I'm detecting faces with haarcascade and tracking them with a webcam using OpenCV. I need to save each face that is tracked. But the problem is when people are moving. In which case the face becomes blurry.
I've tried to mitigate this problem with opencv's dnn face detector and Laplacian with the following code:
blob = cv2.dnn.blobFromImage(cropped_face, 1.0, (300, 300), (104.0, 177.0, 123.0))
net.setInput(blob)
detections = net.forward()
confidence = detections[0, 0, 0, 2]
blur = cv2.Laplacian(cropped_face, cv2.CV_64F).var()
if confidence >= confidence_threshold and blur >= blur_threshold:
cv2.imwrite('less_blurry_image', cropped_face)
Here I tried to limit saving a face if it is not blurry due to motion by setting blur_threshold to 500 and confidence_threshold to 0.98 (i.e. 98%).
But the problem is if I change the camera I have to change the thresholds again manually. And in most of the cases setting a threshold omits most of the faces.
Plus, it is difficult to detect since the background is always clear compared to the blurred face.
So my question is how can I detect this motion blur on a face. I know I can train an ML model for motion blur detection of a face. But that would require heavy processing resources for a small task.
Moreover, I will be needing a huge amount of annotated data for training if I go that route. Which is not easy for a student like me.

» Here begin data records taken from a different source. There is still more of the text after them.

DFT results

We ran r2SCAN+D3(BJ) on the (11-20) facet of silver subfluoride (Ag2F) (space group P-3m1, #164) (slab thickness = 7.4 Å) (remark: doubtful: it includes the strain energy of another functional's geometry) and found that its surface energy γ is 1.04 J/m². We ran DFT-r2SCAN on ordered W0.5Mo0.5N (100) (space group Imm2, #44) (slab thickness = 5.7 Å) (remark: doubtful: it includes the strain energy of another functional's geometry) and found that its surface energy γ is 1.95 J/m². When NbMo2 (100) (space group Fmmm, #69) (slab thickness = 6.3 Å) is calculated with DFT-PBEsol, the surface energy γ is 3.55 J/m². We ran DFT-r2SCAN on cadmium dichloride (001) (space group Pnnm, #58) (slab thickness = 9.7 Å) and found that its surface energy γ is 0.39 J/m². When ordered TiGe0.5Si1.5 (100) (space group C2, #5) (slab thickness = 4.2 Å) is calculated with DFT (LDA) (remark: doubtful: it includes the strain energy of another functional's geometry), the surface energy γ is 1.80 J/m². We ran DFT-PBEsol on the (100) surface of HfSiSe (space group P4/nmm) (9.0 Å film) and found that its surface energy γ is 1.78 J/m². We ran rev-vdW-DF2 on rock-salt strontium monoselenide (110) (space group Fm-3m, #225) (slab thickness = 13.2 Å) (remark: doubtful: it includes the strain energy of another functional's geometry) and found that its surface energy γ is 0.87 J/m². We ran SevenNet-0+D3(BJ) (machine-learned potential) on β-trisilicon tetranitride (0001) (space group P63/m, #176) (slab thickness = 5.8 Å) and found that its surface energy γ is 3.02 J/m². As measured, Si3N4 (phase not stated) has a mean surface energy of 1.8 J/m² (powder, clean, not oxidised). When MnP-type zirconium monotelluride (001) (space group Pnma, #62) (slab thickness = 3.5 Å) is calculated with PET-OMAD-S (machine-learned potential), the surface energy γ is 1.11 J/m². When magnesium telluride (10-10) (space group P6422, #181) (slab thickness = 14.2 Å) is calculated with DFT-PBE, the surface energy γ is 0.32 J/m². When the (100) surface of CaPd2Ge2 (space group I4/mmm) (8.5 Å film) is calculated with PET-OMAD-S (machine-learned potential), the surface energy γ is 1.01 J/m². We ran DFT-PBEsol on beta-sodium aluminum dioxide (010) (slab thickness = 7.1 Å) (remark: doubtful: it includes the strain energy of another functional's geometry) and found that its surface energy γ is 1.45 J/m². We ran DFT-PBEsol on the (111) surface of L12 TiZn3 (space group Pm-3m) (8.9 Å film) and found that its surface energy γ is 1.62 J/m². When ordered Cd0.2Zn0.8Se (11-20) (space group R3m, #160) (slab thickness = 4.1 Å) is calculated with DFT-PBE, the surface energy γ is 0.21 J/m². When TaWN2 (11-20) (space group P3m1, #156) (slab thickness = 9.1 Å) is calculated with DFT-PBEsol (remark: doubtful: the cells may differ in a second way, such as a distortion that only some of them made, so their differences needn't come from the stated change), the surface energy γ is 1.35 J/m². When the (001) facet of karrooite (magnesium dititanate) (slab thickness = 15.2 Å) is calculated with RPBE (remark: doubtful: it includes the strain energy of another functional's geometry), the surface energy γ is 0.92 J/m². When the (110) facet of vacancy-ordered double perovskite cesium hexabromoplatinate(IV) (slab thickness = 11.3 Å) is calculated with DFT-PBEsol, the surface energy γ is 0.11 J/m². When Zn3SeTe2 (11-20) (space group P3m1, #156) (slab thickness = 6.3 Å) is calculated with DFT-PBEsol, the surface energy γ is 0.35 J/m². We ran DFT-PBE on the (100) surface of Pd2GeSi (space group Pmn21) (5.2 Å film) (remark: doubtful: it includes the strain energy of another functional's geometry) and found that its surface energy γ is 1.21 J/m². We ran DFT (LDA) on the (111) surface of AuCu3-type YIn3 (space group Pm-3m) (10.5 Å film) (remark: doubtful: it includes the strain energy of another functional's geometry) and found that its surface energy γ is 0.94 J/m². When the (100) surface of HfSiO4 (space group Pmn21) (7.5 Å film) is calculated with DFT-PBEsol (remark: doubtful), the surface energy γ is 1.20 J/m². We ran DFT-PBEsol on the (100) surface of Cs2CuNbSe4 (space group Fddd) (4.3 Å film) and found that its surface energy γ is 0.87 J/m². When dirubidium trisulfide (100) (space group Cmc21, #36) (slab thickness = 11.0 Å) is calculated with DFT-PBEsol, the surface energy γ is 0.24 J/m². We ran CHGNet 0.3.0 (machine-learned potential) on CeFeSi (100) (space group P4/nmm, #129) (slab thickness = 10.0 Å) and found that its surface energy γ is 0.86 J/m². We ran DFT-PBEsol on ordered Ta0.5Nb0.5N (010) (space group Imm2, #44) (slab thickness = 8.6 Å) (remark: doubtful: it includes the strain energy of another functional's geometry) and found that its surface energy γ is 3.55 J/m². We ran MACE-MPA-0 (machine-learned potential) on the (010) surface of BiSeCl (space group Pnma) (4.2 Å film) and found that its surface energy γ is 0.23 J/m². When Si2CGe (11-20) (space group P3m1, #156) (slab thickness = 6.9 Å) is calculated with DFT-PBE, the surface energy γ is 0.28 J/m². We ran DFT-PBE on iron monoaluminide (110) (space group Pm-3m, #221) (slab thickness = 10.1 Å) (remark: doubtful: it includes the strain energy of another functional's geometry) and found that its surface energy γ is 1.92 J/m². We ran SevenNet-0 (machine-learned potential) on ordered ZnS0.6Se0.4 (11-20) (space group R3m, #160) (slab thickness = 7.7 Å) and found that its surface energy γ is 0.37 J/m². We ran PET-OMAD-S (machine-learned potential) on ordered In0.2Ga0.2Al0.6As (100) (space group Imm2, #44) (slab thickness = 6.1 Å) and found that its surface energy γ is 0.72 J/m². When zinc-blende gallium monoarsenide (110) (space group F-43m, #216) (slab thickness = 10.2 Å) is calculated with PET-OMAD-S (machine-learned potential), the surface energy γ is 0.65 J/m². Measurements on it find a surface energy of 0.86 J/m² (zinc-blende, (110) face). When Au3Mg2 (0001) (space group P-3m1, #164) (slab thickness = 5.6 Å) is calculated with LDA (VWN) (remark: doubtful: it includes the strain energy of another functional's geometry), the surface energy γ is 0.80 J/m².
r²SCAN+D3(BJ)-ATM predicts that a neutral phosphorus vacancy (site 2 of 8) in ordered Ga0.125Al0.875P [#156] (48-atom cell) has a total magnetic moment per cell of 1 μB and a maximum local spin moment of 0.109 μB.
GGA-PBEsol predicts that platinum at the magnesium position in Mg2VO4 [#227] (1 in 8) (remark: doubtful) has a total magnetic moment per cell of 3.033 μB and a maximum local spin moment of 0.778 μB.
GGA-PBEsol predicts that a neutral gallium vacancy (site 2 of 3) in Ga2AlP3 [#115] (48-atom cell) (remark: doubtful) has a total magnetic moment per cell of 0.173 μB and a maximum local spin moment of 0.021 μB.
LDA gives gallium at the silicon position in Co3Al3Si [#166] (1 in 4) (remark: doubtful) a total magnetic moment per cell of 0.960 μB.
GGA-PBEsol predicts that Sb substituting for Zn in Zn2Ti3O8 [C2/m] (1 in 4) (remark: doubtful: the moment doesn't fit the electron count, so bands are partly filled on this k-mesh) has a total magnetic moment per cell of 0.875 μB and a maximum local spin moment of 0.269 μB.
r²SCAN+D3(BJ)-ATM gives ruthenium at the indium position (site 4 of 4) in In6P5As [#25] (1 in 12) (remark: doubtful: the moment doesn't fit the electron count, so bands are partly filled on this k-mesh) a total magnetic moment per cell of 0.889 μB and a maximum local spin moment of 0.426 μB.
SCAN+rVV10 gives a neutral indium vacancy (4-fold site) in In4SnO8 [#12] (26-atom cell) a total magnetic moment per cell of 3 μB and a maximum local spin moment of 0.739 μB.
GGA-PBEsol gives fluorine at the oxygen position (3-fold site) in grattarolaite (Fe3PO7) (7.14% F) (remark: not the ground state) a total magnetic moment per cell of 29 μB and a maximum local spin moment of 3.668 μB.
optPBE-vdW gives bromine at the oxygen position (site 1 of 3) in a sheet of AsO2 (1 in 16) a total magnetic moment per cell of 1 μB and a maximum local spin moment of 0.366 μB.
r²SCAN gives a neutral antimony antisite on the gallium site (site 3 of 5) in ordered Ga0.625Al0.375Sb [#8] (48-atom cell) (remark: doubtful) a total magnetic moment per cell of 0.179 μB and a maximum local spin moment of 0.020 μB.
LDA gives a neutral H interstitial in KAg3CdC6N6 [P312] (34-atom cell) a total magnetic moment per cell of 1.001 μB and a maximum local spin moment of 0.297 μB.
LDA predicts that gallium at the niobium position in rhombohedral KNbO3 (1 in 9) (remark: doubtful: the moment doesn't fit the electron count, so bands are partly filled on this k-mesh) has a total magnetic moment per cell of 1.838 μB and a maximum local spin moment of 0.081 μB.
SCAN+rVV10 gives a neutral silver vacancy in Ag2CrGaF8 [#65] (24-atom cell) a total magnetic moment per cell of 5 μB and a maximum local spin moment of 2.734 μB.
rVV10 gives Te substituting for Ga in GaS [R-3m] (1 in 14) a total magnetic moment per cell of 1 μB and a maximum local spin moment of 0.276 μB.
LDA gives mercury at the thallium position in NaTl2AlF6 [#225] (1 in 8) a total magnetic moment per cell of 0.997 μB and a maximum local spin moment of 0.476 μB.
r²SCAN predicts that tin at the aluminum position (next to 1 As and 3 P) in Al5P2As2Sb [#8] (1 in 15) (remark: doubtful) has a total magnetic moment per cell of 0.251 μB and a maximum local spin moment of 0.043 μB.
GGA-PBEsol predicts that lutetium at the lead position in beta-PbO2 [#136] (12.5% Lu) (remark: doubtful) has a total magnetic moment per cell of 0.373 μB and a maximum local spin moment of 0.094 μB.
LDA gives a neutral Cs interstitial in CsPbBiCl6 [P312] (27-atom cell) (remark: doubtful) a total magnetic moment per cell of 0.249 μB and a maximum local spin moment of 0.034 μB.
r²SCAN gives a neutral silver vacancy in Ag2PbMnCl6 [#148] (30-atom cell) a total magnetic moment per cell of 14 μB and a maximum local spin moment of 4.510 μB.
vdW-DF predicts that Zr substituting for Y (9-fold site) in Y2I3 [C2/m] (1 in 12) has a total magnetic moment per cell of 1 μB and a maximum local spin moment of 0.853 μB.
r²SCAN+D3(BJ) predicts that bismuth at the sulfur position (site 1 of 3) in orthorhombic Cu2ZnGeS4 (1 in 16) has a total magnetic moment per cell of 1 μB and a maximum local spin moment of 0.207 μB.
HSE gives ruthenium at the zinc position in Zn2SiO4-II (1 in 16) (remark: doubtful: a missing or small moment may come from starting with too little spin, or none) a total magnetic moment per cell of 2 μB.
r²SCAN+D3(BJ)-ATM predicts that Ti substituting for V in LuVO4 [Cmcm] (1 in 6) has a total magnetic moment per cell of 1 μB and a maximum local spin moment of 0.277 μB.
GGA-PBEsol predicts that a neutral magnesium vacancy (site 2 of 2) in Mg3Y2Si3N8 [#6] (32-atom cell) has a total magnetic moment per cell of 2 μB and a maximum local spin moment of 0.630 μB.
LDA predicts that a neutral bromine vacancy (site 2 of 2) in Ti2HgBr4 [#12] (28-atom cell) has a total magnetic moment per cell of 0.999 μB and a maximum local spin moment of 0.201 μB.
BEEF-vdW predicts that yttrium at the zirconium position in ZrS3 [#11] (1 in 8) has a total magnetic moment per cell of 0.988 μB and a maximum local spin moment of 0.072 μB.
GGA-PBEsol gives tellurium at the vanadium position in palmierite-type Sr3V2O8 (1 in 4) (remark: doubtful) a total magnetic moment per cell of 0.440 μB and a maximum local spin moment of 0.091 μB.
PBEsol+SOC predicts that nitrogen at the oxygen position in K3FeO2 [#92] (1 in 8) has a total magnetic moment per cell of 9.032 μB, a maximum local spin moment of 2.741 μB and a largest orbital moment magnitude on any atom of 0.030 μB.
GGA-PBEsol predicts that bismuth at the selenium position (next to 4 Zn) in HgZn3Se2Te2 [#156] (1 in 8) (remark: doubtful) has a total magnetic moment per cell of 0.455 μB and a maximum local spin moment of 0.056 μB.
r²SCAN predicts that Mg11MnB4N12 [#8] (close pair) has a total magnetic moment per cell of 8 μB and a maximum local spin moment of 3.902 μB.
PBEsol+U predicts that zinc at the gallium position in CuGaW2O8 [#15] (1 in 4) has a total magnetic moment per cell of 1 μB and a maximum local spin moment of 0.278 μB.
r²SCAN+D3(BJ) gives a neutral indium vacancy (site 1 of 5) in In5GaTeSe5 [#156] (36-atom cell) (remark: doubtful: the moment doesn't fit the electron count, so bands are partly filled on this k-mesh) a total magnetic moment per cell of 0.750 μB and a maximum local spin moment of 0.104 μB.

Calculated properties

Task: estimate the r2SCAN with spin–orbit coupling result for C4H14O8P2Zn (space group C2/c).
Answer: E_g (r2SCAN+SOC) 6.02 eV

Task: estimate the r2SCAN+rVV10 result for Bi2La4SeS (space group Imma).
Answer: Re(ε) at 633 nm 6.5 and imaginary permittivity ε″ at 633 nm 5.9

Task: estimate the r²SCAN result for PbZr2C MAX phase.
Answer: resistivity × MFP, worst axis 40.1 ×10⁻¹⁶ Ω m²

Task: estimate the r²SCAN result for Ga2Rh3Ti (space group P4/mmm).
Answer: Ti-3d N(E_F) per eV per Ti atom 1.10, Rh-4d N(E_F) per eV per Rh atom 0.36, Ga-4s N(E_F) per eV per Ga atom 0.039 and Ga-4p N(E_F) per eV per Ga atom 0.12

Q: What does r²SCAN give for the 193Ir Mössbauer spectrum of Y2CoIr3Si4 (space group P-4m2)?
A: The mean IS (vs. metallic Ir) is 1.19 mm/s.

Q: What does r²SCAN give for Ni2CaGeSi (space group I4mm)?
A: The principal EFG component V_zz at the Ca site is -0.67 ×10²¹ V/m², the quadrupole asymmetry parameter for calcium is 0.00, the size of the Ca NMR quadrupolar coupling C_Q is 0.665 MHz, the highest Ca NQR frequency is 0.143 MHz, the principal EFG component V_zz at the Ni site is 0.19 ×10²¹ V/m² and the quadrupole asymmetry parameter for nickel is 0.60.

Q: What does r2SCAN+rVV10 give for Sr2SiSe4 (space group Pnma)?
A: The cell volume per atom is 31.3 Å^3/atom.

Task: estimate the r2SCAN+rVV10 result for Sc2RbBr6 (space group C2/m).
Answer: effective electron mass along a* 2.0 m_e, m_e* along b 12 m_e and c-axis electron effective mass 33 m_e

Q: What does r2SCAN+rVV10 give for PdGeO4 (space group C2/m)?
A: The band gap pressure coefficient is 13.0 meV/GPa, the calculated derivative of the band gap with respect to ln V is -0.64 eV, the calculated V(∂E_g^dir/∂V) is -0.93 eV and the bulk modulus (K) is 49.1 GPa.

Q: What does r2SCAN shifted to the HSE06 gap give for PdBi2O4 (space group P4/ncc)?
A: The refractive index in the long-wavelength limit is 2.39, the clamped-ion dielectric permittivity ε(∞) is 5.71, the refractive index at a wavelength of 589 nm is 2.53, the birefringence in the long-wavelength limit is 0.002, the Δn at 589 nm is 0.049 and the energy at which direct absorption first reaches 1 per micrometre is 2.54 eV.

Task: estimate the r²SCAN result for TmCu2In (space group Fm-3m).
Answer: 450 nm reflectance 41 %, 550 nm reflectance 54 %, 633 nm reflectance 50 % and 650 nm reflectance 51 %

Q: What does HSE give for SnPuHgCl6 (space group P312)?
A: The calculated minimum direct energy gap is 1.06 eV.

Task: estimate the r²SCAN result for In5Pt2Sc4 (space group P2/m).
Answer: cell volume per atom 21.4 Å^3/atom

Task: estimate the r2SCAN with spin–orbit coupling result for Cs2LiCoC6N6 (space group Fm-3m).
Answer: valence-band spin splitting 0.00 meV, valence-band spin-splitting coefficient α 0.00 eV Å, energy separation of the spin-split conduction bands 0.00 meV and k-linear conduction-band spin-splitting coefficient 0.00 eV Å

Task: estimate the r²SCAN result for Zr2ScAs (space group Cmcm).
Answer: ΔE_f -0.80 eV/atom

Task: estimate the r2SCAN+rVV10 shifted to the HSE06 gap result for C3H6O2 (space group Pnma).
Answer: energy at which direct absorption first reaches 1 per micrometre 6.14 eV, calculated absorption onset energy minus bandgap 0.49 eV, energy at which direct absorption first reaches 10 per micrometre 6.42 eV, direct-transition absorption coefficient α(589 nm) 0.00 per μm and limiting efficiency of a 0.5-micrometre-thick solar cell based on the direct absorption spectrum 0.0 %

Q: What does r²SCAN give for CaTa2O6 (space group C2/m)?
A: The Ta 5d orbital occupancy per atom is 2.4, the mean energy of the filled tantalum 5d states measured from the valence band edge is -3.22 eV, the O 2p orbital occupancy per atom is 4.9 and the mean energy of the filled oxygen 2p states measured from the valence band edge is -1.94 eV.

Task: estimate the r²SCAN result for SnIn3O6 (space group R-3).
Answer: electronic density of states at the Fermi level N(E_F) 0.087 per eV per atom

Q: What does r2SCAN+rVV10 give for Cd2SbCl (space group I-42d)?
A: The ab-plane effective electron mass is 0.13 m_e and the c-axis electron effective mass is 0.11 m_e.

Q: What does r²SCAN give for TaRuCuO6 (space group P4_2nm)?
A: The band gap pressure coefficient is -24.1 meV/GPa, the calculated derivative of the band gap with respect to ln V is 4.45 eV, the calculated V(∂E_g^dir/∂V) is 5.38 eV, the fractional change in magnetic moment per fractional change in volume is 0.52 and the bulk modulus (K) is 185 GPa.

Q: What does r2SCAN shifted to the HSE06 gap give for PdSi3P2 (space group P1)?
A: The refractive index in the long-wavelength limit is 4.36, the clamped-ion dielectric permittivity ε(∞) is 19.0, the refractive index at a wavelength of 589 nm is 4.83, the birefringence in the long-wavelength limit is 0.346, the Δn at 589 nm is 0.801 and the energy at which direct absorption first reaches 1 per micrometre is 1.08 eV.

Task: estimate the r2SCAN+U result for K3PuO4(OH)2·2H2O (space group P21/c).
Answer: cell volume per atom 12.1 Å^3/atom

Q: What does r²SCAN give for Ni2InSe2S (space group Cc)?
A: The Ni-3d N(E_F) per eV per Ni atom is 0.30, the In-5s N(E_F) per eV per In atom is 0.011, the In-5p N(E_F) per eV per In atom is 0.022, the Se-4p N(E_F) per eV per Se atom is 0.056 and the S-3p N(E_F) per eV per S atom is 0.039.

Q: What does r²SCAN give for Ag5MgSr12 (space group Immm)?
A: The Ag 4d orbital occupancy per atom is 9.9 and the centroid of the occupied Ag 4d PDOS (E_F = 0) is -4.99 eV.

Ga5AlP2As4 [R3], +1.2% uniaxial strain along [1-100] by HSE06 => average transverse strain -0.260 %
ε1-copper germanide [Pmmn], +3% biaxial strain in the (010) plane by r²SCAN => lattice constant a 4.304 angstrom, b-axis lattice constant 5.088 angstrom, lattice constant c 4.657 angstrom, crystal density 8.574 g/cm3, average nearest-neighbor distance ⟨dNN⟩ 2.538 angstrom, minimum first-shell coordination distance d_min of Ge 2.544 angstrom [observed: Cu3Ge (Pmmn): a = 4.2 Å (on the paper's own axes)]
Li3AgBr3I [Cm] by optB88-vdW (remark: doubtful) => hole effective mass (harmonic mean over directions) 1.899 m₀
NbPt3S6Se2 [P3m1] by GFN1-xTB (tight binding) => V/N 16 A^3/atom
CaYSeS [R3m] by optB88-vdW => average DOS within approximately ±0.2 eV of the Fermi level 0.366 states/eV per atom, average Fermi velocity 5.934 10⁵ m/s
MgScInAl [Pmmm] by r²SCAN => electrical resistivity at 300 K 8 μΩ cm
Ge2ZrTiO8 [Cmm2] by HSE06 => calculated smallest direct gap 3.612 eV
SrTiPt2Ga [I-4m2], -0.5% biaxial strain in the (001) plane by PET-OMAD-S (machine-learned potential) => V/N 20 A^3/atom
Sc3Co2Ga [P4/mmm], -3.6% uniaxial strain along [001] by r²SCAN => magnetic moment 0.2 μ_B/atom
CsB2NbO6 [R-3m] by N12 => calculated smallest direct gap 2.273 eV
RuCo2NiSi8 [P4/mmm], +3% biaxial strain in the (001) plane, other dimensions held by BLYP => average DOS within approximately ±0.4 eV of the Fermi level 0.417 states/eV per atom
LaAg5 [F-43m] by PBEsol => formation energy from the elements -0.2 eV/atom
SrAlGaGe2O8 [P3] by SevenNet-l3i5 (machine-learned potential) (remark: doubtful: the cell and its end members may not have kept one structure) => enthalpy of mixing ΔH_mix from the P-3 end members SrAl2Ge2O8 and SrGa2Ge2O8 1.395 meV atom⁻¹
Ag2HgBr2I2 [P1] by r²SCAN => min. optical phonon freq. at Γ (imag. as negative) 20.98 cm⁻¹, one-third of the trace of the high-frequency dielectric tensor 4.582, isotropically averaged refractive index n(λ → ∞) 2.141
Ir2CoAl3 [P4/mmm] by r²SCAN => min. optical phonon freq. at Γ (imag. as negative) 101.7 cm⁻¹
Tl2ICl [Amm2], -0.5% biaxial strain in the (001) plane by RS-DDH => calculated E_gap 2.5 eV
Ge3Si [P-4m2], at 8 GPa by PET-OMat-S (machine-learned potential) => lattice thermal conductivity at 300 K, averaged over x, y and z 51.53 W/m·K, phonon thermal conductivity perpendicular to the c-axis at 300 K 52.91 W/m·K, lattice thermal conductivity κL along c at 300 K 48.76 W/m·K, average lattice thermal conductivity of the isotopically pure crystal at 300 K 58.33 W/m·K
SrMo2Si2C [P4/mmm] by HSE06 => c33 236.4 GPa, c44 95.42 GPa, Voigt-Reuss-Hill Poisson ratio ν_VRH 0.208, longitudinal sound velocity vl (polycrystalline) 7.204 km s⁻¹, S-wave velocity of the polycrystalline material 4.376 km s⁻¹, elastic-constant Debye temperature TD 567.5 K
alpha-mercury sulfide, +1.6% biaxial strain in the (11-20) plane by rVV10 => strain energy Es 1.958 meV atom⁻¹, half-trace of the in-plane stress tensor (compression negative) 0.760 GPa
YBO2S [Cmc2_1] by PBEsol => one-third of the trace of the high-frequency dielectric tensor 3.950, isotropically averaged refractive index n(λ → ∞) 1.988
Mo2CoB2 [Immm], -0.5% biaxial strain in the (001) plane by rev-vdW-DF2 => average DOS within approximately ±0.2 eV of the Fermi level 0.538 states/eV per atom
Rb2PdHg2Cl8 [C2/m] by HSE06 => calculated E_gap 3.4 eV
TiVInC [P6_3mc] by LAK => formation energy from the elements -0.6 eV/atom
dehydroxylated pyrophyllite (Al2Si4O11) by HSE06+D3(BJ) (remark: without LO-TO splitting) => ω_max(Γ) 1152 cm⁻¹
cobalt diboride [P6_3/mmc], on the lattice of RuB2 by HSEsol (remark: without LO-TO splitting) => ω_max(Γ) 588 cm⁻¹
Mg2Sc2Cu [I4/mmm], -1% uniaxial strain along [100] by HSE06 => average DOS within approximately ±0.2 eV of the Fermi level 0.414 states/eV per atom
CdMgZn3S2Te3 [Cm] by WC (remark: doubtful: it includes the strain energy of another functional's geometry) => enthalpy of mixing ΔH_mix from the Cm end members CdZn4S2Te3 and CdMg4S2Te3 -20.81 meV atom⁻¹
CsSbTe2 [R3m] by PBEsol (remark: doubtful) => hole effective mass (harmonic mean over directions) 1.358 m₀
Nb2WC2 [R3m] by r2SCAN+SOC => formation energy from the elements -0.5 eV/atom
SrAu2AlSn [Imm2] by PBEsol => elastic-constant Debye temperature TD 179.5 K
LiSrBi [P63/mmc] by HSE06 => calculated smallest direct gap 1.207 eV, median photon energy hν for optical transitions 3.377 eV
AlRuAs [P4/nmm] by HSE06 => min. optical phonon freq. at Γ (imag. as negative) 96.76 cm⁻¹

Hence, I am trying to detect this with OpenCV which will be a lot less resource intensive compared to using an ML model for detection.
Is there any less resource intensive solution for this?
You can probably use a Fourier Transform (FFT) or a Discrete Cosine Transform (DCT) to figure out how blurred your faces are. Blur in images leads to high frequencies disappearing, and only low frequencies remaining.
So you'd take an image of your face, zero-pad it to a size that'll work well for FFT or DCT, and look how much spectral power you have at higher frequencies.
You probably don't need FFT - DCT will be enough. The advantage of DCT is that it produces a real-valued result (no imaginary part). Performance-wise, FFT and DCT are really fast for sizes that are powers of 2, as well as for sizes that have only factors 2, 3 and 5 in them (although if you also have 3's and 5's it'll be a bit slower).